Pride is one of the seven deadly sins. It’s one that we are told that we should have in order to be a more complete person. Messages like “have pride in what you do.” “Have pride in the way you look.” “Have pride in your accomplishments.” These are all valuable to us, in order to achieve, and it’s an attribute that serves us well for the most part. But it’s also one that can go to extremes, when coupled with an over inflated ego, this can lead us down a dark path. Feeling proud is a temporary feeling that needs to be fed, causing the need for more to allow us to continue to feed our egos.
For we Alcoholics, suffer from such a need for acceptance that we go to extremes to ignite these feelings. But most of us have another extreme, which is low self-esteem, increasing the need for more self rightous inflation.
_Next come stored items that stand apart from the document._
Relaxed crystal structures

Cu2InAlTe2Se2 (C2), relaxed in r2SCAN+rVV10:
{"group": "C2", "cell": {"a": 8.342, "b": 11.712, "c": 5.892, "beta": 134.83}, "sites": [["Cu", "2a", 0, 0, 0], ["Cu", "2b", 0, 0.2736, 0.5], ["In", "2a", 0, 0.507, 0], ["Al", "2b", 0, 0.7728, 0.5], ["Te", "4c", 0.2261, 0.1443, 0.9909], ["Se", "4c", 0.235, 0.8822, 0.4744]]}

AgGaSe2 (I-42d), no spin, relaxed in r2SCAN+rVV10:
{"group": "I-42d", "cell": {"a": 5.991, "c": 10.906}, "sites": [["Ag", "4a", 0, 0, 0], ["Ga", "4b", 0, 0, 0.5], ["Se", "8d", 0.2814, 0.25, 0.125]]}

AgInTe2 (I-42d), no spin, relaxed in r2SCAN+rVV10:
{"group": "I-42d", "cell": {"a": 6.476, "c": 12.753}, "sites": [["Ag", "4a", 0, 0, 0], ["In", "4b", 0, 0, 0.5], ["Te", "8d", 0.2458, 0.25, 0.125]]}

AgGaTe2 (I-42d), no spin, relaxed in r2SCAN+rVV10:
{"group": "I-42d", "cell": {"a": 6.325, "c": 12.054}, "sites": [["Ag", "4a", 0, 0, 0], ["Ga", "4b", 0, 0, 0.5], ["Te", "8d", 0.2684, 0.25, 0.125]]}

AgGaTeSe (I212121), relaxed in r2SCAN+rVV10:
{"group": "I2_12_12_1", "cell": {"a": 6.056, "b": 6.284, "c": 11.437}, "sites": [["Ag", "4c", 0, 0.25, 0.3914], ["Ga", "4c", 0, 0.25, 0.8808], ["Te", "4a", 0.2619, 0, 0.25], ["Se", "4b", 0.25, 0.4623, 0]]}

This is where alcohol is a great liberator of self-esteem, it elevates us until it destroys us. The principals bring us back to the boundy line of life, where we find balance and gives us sound reasoning to know that pride is not always a virtue and that pride last only so long, but humility never loses it’s virtue.
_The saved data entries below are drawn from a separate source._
Relaxed structures: TaVO5

Biaxial strain was applied to TaVO5 in the (001) plane. Positive strain is tensile. The atoms and the rest of the lattice relaxed, so that the only stress is the imposed one.

TaVO5 (Pnma), -1.2% biaxial strain in the (001) plane, relaxed in r2SCAN (VASP):
{"group": "Pnma", "cell": {"a": 11.772, "b": 5.493, "c": 7.086}, "sites": [["O", "4b", 0, 0, 0.5], ["O", "4c", 0.0791, 0.75, 0.8223], ["O", "4c", 0.2036, 0.25, 0.4732], ["O", "8d", 0.1237, 0.001, 0.158], ["Ta", "4c", 0.0571, 0.25, 0.3409], ["V", "4c", 0.1547, 0.75, 0.0298]]}

TaVO5 (Pnma), -1.2% biaxial strain in the (001) plane, relaxed in PBEsol (VASP):
{"group": "Pnma", "cell": {"a": 11.771, "b": 5.49, "c": 7.089}, "sites": [["O", "4b", 0, 0, 0.5], ["O", "4c", 0.0776, 0.75, 0.8241], ["O", "4c", 0.2042, 0.25, 0.4714], ["O", "8d", 0.1243, 0.0009, 0.1589], ["Ta", "4c", 0.0575, 0.25, 0.3406], ["V", "4c", 0.1544, 0.75, 0.0302]]}

TaVO5 (Pnma), -2.4% biaxial strain in the (001) plane, relaxed in r2SCAN (VASP):
{"group": "Pnma", "cell": {"a": 11.629, "b": 5.426, "c": 7.186}, "sites": [["O", "4b", 0, 0, 0.5], ["O", "4c", 0.0811, 0.75, 0.8218], ["O", "4c", 0.2026, 0.25, 0.4736], ["O", "8d", 0.1239, 0.002, 0.1579], ["Ta", "4c", 0.0555, 0.25, 0.3393], ["V", "4c", 0.155, 0.75, 0.0296]]}

TaVO5 (Pnma), -2.4% biaxial strain in the (001) plane, relaxed in PBEsol (VASP):
{"group": "Pnma", "cell": {"a": 11.628, "b": 5.423, "c": 7.19}, "sites": [["O", "4b", 0, 0, 0.5], ["O", "4c", 0.0796, 0.75, 0.8238], ["O", "4c", 0.2032, 0.25, 0.4719], ["O", "8d", 0.1247, 0.002, 0.1589], ["Ta", "4c", 0.0559, 0.25, 0.339], ["V", "4c", 0.1548, 0.75, 0.0301]]}

TaVO5 (Pnma), -3.6% biaxial strain in the (001) plane, relaxed in r2SCAN (VASP):
{"group": "Pnma", "cell": {"a": 11.486, "b": 5.359, "c": 7.283}, "sites": [["O", "4b", 0, 0, 0.5], ["O", "4c", 0.0834, 0.75, 0.8214], ["O", "4c", 0.2016, 0.25, 0.4743], ["O", "8d", 0.1241, 0.0031, 0.1579], ["Ta", "4c", 0.0538, 0.25, 0.3378], ["V", "4c", 0.1553, 0.75, 0.0295]]}

TaVO5 (Pnma), -3.6% biaxial strain in the (001) plane, relaxed in PBEsol (VASP):
{"group": "Pnma", "cell": {"a": 11.485, "b": 5.357, "c": 7.291}, "sites": [["O", "4b", 0, 0, 0.5], ["O", "4c", 0.0815, 0.75, 0.8238], ["O", "4c", 0.2022, 0.25, 0.4724], ["O", "8d", 0.1251, 0.0031, 0.1591], ["Ta", "4c", 0.0542, 0.25, 0.3375], ["V", "4c", 0.1551, 0.75, 0.0302]]}

TaVO5 (Pnma), -3.6% biaxial strain in the (001) plane, other dimensions held, relaxed in r2SCAN (VASP):
{"group": "Pnma", "cell": {"a": 11.486, "b": 5.359, "c": 6.985}, "sites": [["O", "4b", 0, 0, 0.5], ["O", "4c", 0.0958, 0.75, 0.8016], ["O", "4c", 0.197, 0.25, 0.4888], ["O", "8d", 0.1193, 0.0064, 0.1474], ["Ta", "4c", 0.0532, 0.25, 0.3351], ["V", "4c", 0.1581, 0.75, 0.0229]]}

TaVO5 (Pnma), -3.6% biaxial strain in the (001) plane, other dimensions held, relaxed in PBEsol (VASP):
{"group": "Pnma", "cell": {"a": 11.485, "b": 5.357, "c": 6.987}, "sites": [["O", "4b", 0, 0, 0.5], ["O", "4c", 0.0944, 0.75, 0.8038], ["O", "4c", 0.1973, 0.25, 0.4873], ["O", "8d", 0.1206, 0.0066, 0.1487], ["Ta", "4c", 0.0535, 0.25, 0.3346], ["V", "4c", 0.1582, 0.75, 0.0237]]}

Peace Out: M copyright 2015

Evolving Technology

We Alcoholics are taught to communicate with each other. Just think back to 1935 when Bill W. had to go to use a pay phone to find another Alcoholic to talk with. How would our society have ever come about if he were texting or emailing the message? How would he have met Bob? Would they have spoken for the hours that they shared, or even related the true intent of the emotions of two desperate men grasping for help out of their dilemma?
In our modern day of technology, there is still that need to talk to one another. The mordern tools are amazing, but it is 10 times more difficult to convey the true emotions of desperation. I have been writing my blog for almost a year, and many times I see by the response that I may not be clear enough in delivering the point. That is on me, and not the reader. But the necessity to continue is still there.
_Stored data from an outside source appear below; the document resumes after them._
Relaxed structures: InAlO3

A uniaxial stress strained InAlO3 along [1-100]. Positive strain is tensile. Indices refer to the conventional cell of the ordered crystal (R3c). The atoms and the rest of the lattice relaxed, so that the only stress is the imposed one.

InAlO3 (R3c), -0.75% uniaxial strain along [1-100], relaxed in PBEsol (VASP):
{"group": "Cc", "cell": {"a": 8.854, "b": 5.164, "c": 5.347, "beta": 123.59}, "sites": [["Al", "4a", 0.3998, 0.25, 0.9482], ["In", "4a", 0.1197, 0.249, 0.1104], ["O", "4a", 0.1548, 0.1454, 0.73], ["O", "4a", 0.3606, 0.4397, 0.2308], ["O", "4a", 0.4651, 0.0439, 0.7306]]}

InAlO3 (R3c), +0.75% uniaxial strain along [1-100], relaxed in PBEsol (VASP):
{"group": "Cc", "cell": {"a": 8.988, "b": 5.136, "c": 5.35, "beta": 123.95}, "sites": [["Al", "4a", 0.3988, 0.25, 0.9476], ["In", "4a", 0.1208, 0.251, 0.1114], ["O", "4a", 0.1547, 0.1451, 0.7309], ["O", "4a", 0.3603, 0.4395, 0.23], ["O", "4a", 0.4653, 0.0446, 0.7302]]}

InAlO3 (R3c), +1.5% uniaxial strain along [1-100], relaxed in PBEsol (VASP):
{"group": "Cc", "cell": {"a": 9.055, "b": 5.122, "c": 5.352, "beta": 124.12}, "sites": [["Al", "4a", 0.3983, 0.2499, 0.9473], ["In", "4a", 0.1213, 0.2521, 0.1118], ["O", "4a", 0.1547, 0.1449, 0.7314], ["O", "4a", 0.3601, 0.4395, 0.2295], ["O", "4a", 0.4655, 0.0448, 0.73]]}

InAlO3 (R3c), +1.5% uniaxial strain along [1-100], other dimensions held, relaxed in PBEsol (VASP):
{"group": "Cc", "cell": {"a": 9.055, "b": 5.15, "c": 5.373, "beta": 124.17}, "sites": [["Al", "4a", 0.3985, 0.2499, 0.947], ["In", "4a", 0.1206, 0.2514, 0.1104], ["O", "4a", 0.1548, 0.1444, 0.7317], ["O", "4a", 0.3601, 0.4392, 0.2303], ["O", "4a", 0.466, 0.0448, 0.7306]]}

We as a society have been reduced and become accustomed to “sound bites.” We Alcoholics, sponsers and members, must remember that the “New man or women” needs to be cared for on a human level, there is nothing greater than reaching out your hand and making the new person feel like you want them there. We need to feel apart of to reel us out of the lonely room of isolation and despair. Let us remember that a text message or an email is not as valuable as a hug or handshake. The message needs to be communicated on the most basic levels possible. I am guilty of not always being adherent to what I am saying, but I know that the real message is “one Alcoholic sharing with another.” I must remember to go up to the new man and say welcome, glad your here. Our code of “love and tolerance ” should be transmitted through actions. Actions can only be shown not delivered.